These days I can’t seem to complete a trip to the gym without nursing Molly in the childcare room. This makes trips to the gym inevitably longer than expected, but what doesn’t take longer than expected these days?
The women who work in the childcare room are across the board fun and welcoming. I enjoy our few minutes of adult conversation while I’m marooned in a nursing chair. Today the topic was Christmas.
One lady shared her three Christmas dilemmas. The first is trying to convince her three year-old son that Santa will be able to come down the chimney even though the couch is pushed up against the fireplace (to prevent their one year-old from repeatedly climbing into the fireplace.) Apparently the son is still not convinced so their furniture will be rearranged on Christmas Eve.
Secondly, she has put all the presents under lock and key in interesting hiding places to prevent said three year-old from wreaking havoc. I have never met this little boy but he sounds a bit like a terror—she describes him as “high energy”—and has shamelessly been opening any package he can find, even if she is in the same room.

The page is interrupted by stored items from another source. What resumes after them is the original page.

Computed values

With HSE06, we obtain for V<sub>3</sub>SnN in Pm-3m a calculated E<sub>gap</sub> of 0.00 eV.
When HF (solid, Cmc21) at ambient pressure is measured, the density is 1.663 g/cm³ (solid state). Calculations on HF in Cmc2<sub>1</sub> (at 1 gigapascals) with HSE06+D3 yield a unit-cell parameter c of 4.055 Å, a density of 2.033 g cm⁻³, a ⟨d<sub>NN</sub>⟩ of 0.984 Å and an average first-shell bond length around the F site of 0.984 Å.
Calculations on GaSb<sub>3</sub>Se<sub>3</sub>Te<sub>3</sub> in Pm with HSE06 (remark: doubtful: the gap is so narrow that the bands may be crossed or inverted) yield a calculated E<sub>g</sub> (direct) of 0.688 eV.
With r²SCAN, we obtain for GaPOS<sub>3</sub> in P1 (+2.4% uniaxial strain parallel to [001]) a softest optical mode frequency at q = 0 (negative if unstable) of 91.92 cm^-1, a relative permittivity ε<sub>r</sub> (electronic contribution, averaged over directions) of 4.366 and a direction-averaged n(0) of 2.090.
Calculations on Be6S5O in P31m with HSE06 yield a density of 2.489 g cm⁻³, a ⟨d<sub>NN</sub>⟩ of 1.912 Å, a lattice parameter a of 5.724 Å, a unit-cell parameter c of 5.418 Å, an average bond length from O to its 4 closest atoms of 1.709 Å and an average bond length from S to its 4 closest atoms of 2.102 Å.
Calculations on SnPtGe in F-43m with AM05 yield a C<sub>44</sub> of 13.63 GPa, a Poisson's ratio (Voigt–Reuss–Hill average) of 0.428, a polycrystalline P-wave velocity of 3.660 km s⁻¹, a transverse wave speed c<sub>T</sub> in a polycrystalline solid of 1.300 km s⁻¹ and a Debye characteristic temperature from elastic data of 160.8 K.
Calculations on chalcostibite CuSbS<sub>2</sub> (-1.5% uniaxial strain parallel to [100]) with PET-MAD-S 1.6 (machine-learned potential) yield a strain energy E<sub>s</sub> of 1.409 meV/atom and a uniaxial stress (+ tensile, − compressive) of -1.444 GPa.
Calculations on FeRhAl2 in P4/mmm with PBEsol yield a bulk elastic modulus of 203 GPa.
Calculations on 4H-SnS<sub>2</sub> (shear strain of +3.6% between the [0001] and [1-100] directions) with rVV10 yield a softest optical mode frequency at q = 0 (negative if unstable) of 25.99 cm^-1.
With r²SCAN, we obtain for CaPd2AsP3 in Imm2 (+2.4% biaxial strain in the (001) plane, other dimensions held) a softest optical mode frequency at q = 0 (negative if unstable) of 29.15 cm^-1.
Calculations on TiNi<sub>2</sub>Si<sub>2</sub> in I4/mmm with RPA@r2SCAN yield an enthalpy of formation of -0.54 eV atom⁻¹.
With rVV10, we obtain for AlClI2 in P1 a cell volume per atom of 32.3 Å³/atom.
When ZnTiO3 (ilmenite, R-3) is measured, the static permittivity is 19 (ceramic, microwave, 10 GHz). With r²SCAN, we obtain for ZnTiO<sub>3</sub> in P-1 a static k value of 15.5.
With r²SCAN, we obtain for ordered Mg<sub>0.75</sub>Zn<sub>0.25</sub>Se in Amm2 a m<sub>h</sub>* (harmonic average over directions) of 0.469 m_e.
With MACE-MPA-0 (machine-learned potential), we obtain for Ti<sub>2</sub>PtCuIn<sub>2</sub> in P-6m2 a cell volume per atom of 17.1 Å³/atom.
Calculations on 3R-AgInO<sub>2</sub> with r²SCAN yield a G<sub>VRH</sub> of 31.56 GPa, a VRH Young's modulus of 87.41 GPa, a C<sub>11</sub> of 180.6 GPa, a C<sub>12</sub> of 75.20 GPa, a C<sub>13</sub> of 86.89 GPa and a C<sub>33</sub> of 322.6 GPa.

orthorhombic Y3SiTe2 (Immm, #71); r2SCAN+rVV10; formation energy: -1.44 eV per atom
monoclinic ordered Hg0.4Cd0.4Zn0.2Te (C2, #5); r2SCAN+rVV10; formation energy: -0.37 eV per atom
monoclinic BiTeSe4 (P2/m, #10); rev-vdW-DF2; formation energy: -0.08 eV per atom
monoclinic V4Ni2O9 (C2/c, #15); r2SCAN+U+rVV10; formation energy: -2.15 eV per atom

First-principles data

We ran DFT (r2SCAN) on C18H16N2O2 (P-1, #2) and found that its E_g (r2SCAN, no SOC) is 2.16 eV.

We ran r2SCAN+rVV10 shifted to the HSE06 gap on Cu3 Fr1 S1 Se1 (P3m1, #156) and found that its calculated blueshift of the absorption onset from the bandgap is 0.02 eV, its direct optical absorption onset E_onset at 10 μm⁻¹ is 2.80 eV, its α_dir(589 nm) is 0.00 per μm and its ideal solar cell efficiency for a 0.5 μm thick absorber with direct absorption only is 9.5 %.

Simulation summary

MACE-MPA-0 (machine-learned potential) run on FePtSi2 (P4/mmm, tetragonal) finished: formation energy = -0.24 eV/atom
HSE12 run on ordered GaP0.5Sb0.5 (I-42d, tetragonal) finished: theoretical electronic band gap = 1.85 eV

Her third dilemma, the one that has her really stumped, is how to properly convey to her son that there isn’t a religious meaning for Christmas. “We’re not religious people,” she said, “So I’ve tried to tell him that Christmas could be any day. That people just picked that day to celebrate Christmas for political reasons. It’s just an arbitrary day; it doesn’t have any meaning.” This apparently leaves her son in a muddle, muttering confused statements about which days are which. Her husband tells her she is using two many words and trying to explain too much. But she is concerned. After all, his grandparents are religious—the boy might figure out that under the hubbub of presents and wrapping and sugary treats that the holiday is actually celebrating something more than Santa Claus and a mystical idea of generosity and love.